On your deathbed, you won't wish that you'd spent more time at the office. But you will wish that you'd spent more time running. Because if you had, you wouldn't be on your deathbed.
Runners run
"He conquers who endures" - Persius "Every workout should have a purpose. Every purpose should link back to achieving a training objective." - Spaniel
http://ncstake.blogspot.com/
Jesus M. Phelps, this thread is ridiculous.
You guys should take this to the Off the beaten path thread on "Thing that suddenly don't make sense".
Can I get a ruling here? Trying too hard to parlay yesterday's brilliance into another day in the limelight?
Right on Hereford...
I'm not sure if this is a hijack or if I'm going to start Wrestlemania 4,257 but my question is around a race/effort estimated VO2submax and LT. Is there a direct relationship between these two? Does it really matter? I get the basics of training under, at, and above LT threshold but are there training plans or benefits to VO2 training or is it just a number that gives one person bragging rights over another person because he/she has better potential?
but are there training plans or benefits to VO2 training or is it just a number that gives one person bragging rights over another person because he/she has better potential?
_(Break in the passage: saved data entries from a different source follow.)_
First-principles data

* BaSr3Ge2Se8 in Pm: DFT (LDA) volume 27.2 Å³/atom
* TaPd3 in P63/mmc: hybrid DFT (HSE06) (remark: doubtful: it includes the strain energy of another functional's geometry) energy of formation -0.57 eV/atom; vs measured: TaPd3 (I4/mmm): formation enthalpy -144.4 kJ/mol (direct synthesis calorimetry at 1473 K)
* W2RuNi in Pmm2: DFT (r2SCAN) (remark: without LO-TO splitting) top optical phonon 236 cm-1
* TiW2N3 in Cm: DFT (PBEsol) electron-phonon coupling constant λ 0.419, electrons' mean free path at 300 K 6.626 nm
* MgHg2O3 in Pmm2: r2SCAN0 computed smallest direct gap 1.715 eV
* ZnMoN2 in P63mc: PET-OMat-S (machine-learned potential) volume 10.7 Å³/atom
* calcium hexafluoroplumbate in R-3: r2SCAN+D3(BJ) (remark: doubtful) hole mass (harmonic mean over directions) 8.634 m_e
* NaMoCl6 in R-3, ε_[0001] = +2%, uniaxial: DFT (PBEsol) lowest optical phonon at the zone centre (negative if imaginary) 54.74 cm⁻¹
* MgBeZn4Se2Te4 in Cm: DFT (PBEsol) energy of formation -0.55 eV/atom
* MgLaZnIn2 in I-4m2: PET-MAD-S 1.6 (machine-learned potential) volume 24.2 Å³/atom
* TaPt2Ni in I-4m2: DFT (PBEsol) energy of formation -0.63 eV/atom
* ordered InAs0.25P0.75 in Cm: hybrid DFT (HSE06) mean electron mass 0.07 m_e
* La2LuAlO6 in P21/c: DFT (r2SCAN) (remark: doubtful: two programs disagree under PBEsol) mean electron mass 3.11 m_e
* AuBiOSe in P4/nmm: r2SCAN+D3(BJ) lowest optical phonon at the zone centre (negative if imaginary) -88.35 cm⁻¹
* Sc3Pd2Ag in P4/mmm: r2SCAN+rVV10 density of states within about 0.2 eV of the Fermi level 0.655 states/eV per atom
* Ge3CO8 in C2: DFT (r2SCAN) lowest optical phonon at the zone centre (negative if imaginary) 53.52 cm⁻¹, mean electronic relative permittivity 2.511, long-wavelength refractive index (mean over directions) 1.585
* Sn5SSe2Te2 in I4mm, in the unit cell of Pb5SSe2Te2: hybrid DFT (HSE06) computed smallest direct gap 0.602 eV
* Cd4HgS4Se in R3m: PET-MAD-S 1.6 (machine-learned potential) energy of formation -0.70 eV/atom
* SnGe2STe2 in P3m1, at 2 GPa: DFT (r2SCAN) volume 25.8 Å³/atom
* LiIO3 in P63, at 5 GPa: HSE06+BSE binding energy of the lowest direct exciton 0.709 eV, energy of the lowest bright exciton 4.222 eV, refractive index at 589 nm with excitons 2.221; vs measured: LiIO3 (P63) at ambient pressure: refractive index 1.86 (single crystal)
* CaFeOS in P21: TASK largest spin moment on one atom 3.553 μB
* Li2AlIrO4 in P2/m: DFT (PBEsol) bulk modulus 137 GPa
* Ga3AlN3Sb in Cm, (001) plane strained biaxially by -2.4%: DFT (r2SCAN) volume 14.3 Å³/atom
* K2Zn2PAs in P-6m2: DFT (PBEsol) lowest optical phonon at the zone centre (negative if imaginary) 48.45 cm⁻¹, lattice thermal conductivity along the c axis at 300 K 1.044 W/(m K)
* SrAl2Te4 in I422: DFT (PBEsol) lowest optical phonon at the zone centre (negative if imaginary) 37.13 cm⁻¹, mean lattice thermal conductivity at 300 K 1.519 W/(m K), lattice thermal conductivity across the c axis at 300 K 0.954 W/(m K), lattice thermal conductivity along the c axis at 300 K 2.648 W/(m K), mean lattice thermal conductivity at 300 K with a single isotope of each element 1.533 W/(m K)
* CaPtPb2O6 in Cmmm, under 7.5 GPa: mBEEF volume 13.5 Å³/atom
* Mg2GaBiO6 in R3, (10-10) plane strained biaxially by -1.5%: PBEsol0 computed band gap 3.81 eV
* In2Ga2PAs3 in R3m, under 2 GPa: DFT (LDA) volume 23.6 Å³/atom
* MgTlO6I in P312, under 16 GPa: DFT (r2SCAN) lowest optical phonon at the zone centre (negative if imaginary) 71.21 cm⁻¹
* Z-phase TaCrN in P4/nmm, (001) plane strained biaxially by +1.5%: DFT (r2SCAN) (remark: without LO-TO splitting) top optical phonon 588 cm-1
* stannite copper zinc germanium sulfide, ε_[001] = +1.6%, uniaxial: hybrid DFT (HSE06) computed smallest direct gap 1.704 eV, energy relative to the unstrained cell 0.922 meV/atom, uniaxial stress, positive in tension 0.993 GPa; vs measured: unstrained Cu2ZnGeS4 (stannite, I-42m): band gap 2.25 eV (300 K, direct)
* Hg3Zn4Se7 in I-4m2: hybrid DFT (HSE06) computed band gap 1.07 eV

By golly you may be onto somthing here. So then--thinking out loud here--it might be helpful to sometimes run faster for some distance, or period of time. Again, once you've run for a while and ammassed some decent mileage, and you're running every day or almost. Perhaps alternating varying lengths or periods of "fast" running with intervals of slower or "recovery" running? Because I think it uses a bunch of oxygen when you go faster, too, right?